Brave Thinkers November 2010

Diane Ravitch

Antony Hare

When Diane Ravitch decided that reform ideas like robust testing, charter schools, and No Child Left Behind were imperiling rather than saving American education, she managed to break with her former Republican allies and start a fight with Obama Democrats, all at once. For Ravitch, this wasn’t merely a course correction, it was a complete turnaround: when she was an assistant secretary of education during George H. W. Bush’s administration, she was all for more standardized testing and for school choice. During the Bush II years, she cheered the passage of No Child Left Behind. But in her new book, The Death and Life of the Great American School System, Ravitch says the evidence shows that vouchers and charters don’t actually serve kids better on average than regular public schools, and that testing has squeezed every creative drop out of the school day—who has time for art class when success depends on drilling students in math? Ravitch has also come to view the closing of “failing” schools that’s required by No Child Left Behind as an unfair attack on the teachers and principals who work with low-income students.
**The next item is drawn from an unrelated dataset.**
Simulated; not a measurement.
{"formula": "CuAs2O4", "space_group": "P4_2/mbc", "property": "the elastic constants, and the bulk, shear and Young's moduli, in HSE06+D3", "method": {"name": "small strains in HSE06, starting from the crystal as relaxed in HSE06+D3", "program": "dft", "run_in": "HSE06+D3", "as_run": ["The DFT code strained the relaxed crystal in HSE06+D3. Its stresses aren't corrected for its coarse k-mesh, since we make no such correction for a magnetic insulator."], "by_quantity": ["bulk modulus: HSE06+D3, Hill's mean"], "in_general": "The crystal is relaxed in HSE06, with D3 dispersion if its ground state is in HSE06+D3 or has layers, chains or molecules, and strained slightly along each independent direction, in its magnetic order. Each cell's atoms are relaxed on a coarse k-mesh, and r²SCAN's change of stress on a fine one corrects for that, except in magnetic, correlated or nearly gapless insulators. The moduli are Hill's means at 0 K. The DFT code relaxes the crystal and each strained cell's atoms, and gives the stresses. Our own scripts combine them and fit the constants."}, "notes": ["The DFT code strained the relaxed crystal in HSE06+D3. Its stresses aren't corrected for its coarse k-mesh, since we make no such correction for a magnetic insulator."], "caution": "Some of these results are doubtful; see the notes after them.", "values": {"bulk_modulus_in_HSE06+D3_in_GPa": 41, "shear_modulus_in_HSE06+D3_in_GPa": 18, "Young's_modulus_in_HSE06+D3_in_GPa": 48}, "structure": {"cell": {"a": 8.537, "c": 5.527}, "sites": [["Cu", "4d", 0, 0.5, 0.25], ["As", "8h", 0.1602, 0.1994, 0], ["O", "8g", 0.2021, 0.7021, 0.25], ["O", "8h", 0.1233, 0.4013, 0]], "relaxed_in": "HSE06+D3", "starting_structure": "a measured one from the Crystallography Open Database"}, "notes_on_the_results": {"notes": ["Elastic constants in GPa (atoms relaxed under strains of about 1%, x along a and y in the plane of a and b): C₁₁ = 42.0, C₁₂ = 35.9, C₁₃ = 20.4, C₃₃ = 176, C₄₄ = 19.2, C₆₆ = 31.4.", "A polycrystal, by Hill's mean: bulk modulus 41.4 GPa, shear modulus 18.3 GPa, Young's modulus 47.7 GPa, Poisson's ratio 0.31. The crystal is so anisotropic that the mean is only a rough guide, since Reuss's and Voigt's bounds put the shear modulus between 10.3 and 26.2 GPa."]}, "run_times": {"this_calculation": ["HSE06+D3 relaxation in a fixed cell for the elastic constants, 5 runs (28 atoms, 16 k-points, spin-polarised): from 91 s (4 steps) to 3.0 min (6 steps) on 16 vCPUs, summing to 11 min."]}}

Teachers unions and some civil-rights groups sounded these alarms before Ravitch did. But her sharp writing and mastery of history (she’s an education professor and historian at New York University) mean that no one makes the case more forcefully. That has won her some new friends, but also cost her some old ones (she parted ways with a pair of conservative think tanks). Her latest target is Race to the Top, the Obama competition that rewards states for increasing the number of charter schools and tying teacher evaluations to test scores. Ravitch calls the program “a massive waste of money that will produce perverse consequences.” She doesn’t offer much in the way of an alternative (beyond the well-worn mantra of professional development for teachers). But sometimes it’s enough to be a critic. By facing off against most of the centers of power in her field, Ravitch has turned herself into a singular check on the ascendant education orthodoxy.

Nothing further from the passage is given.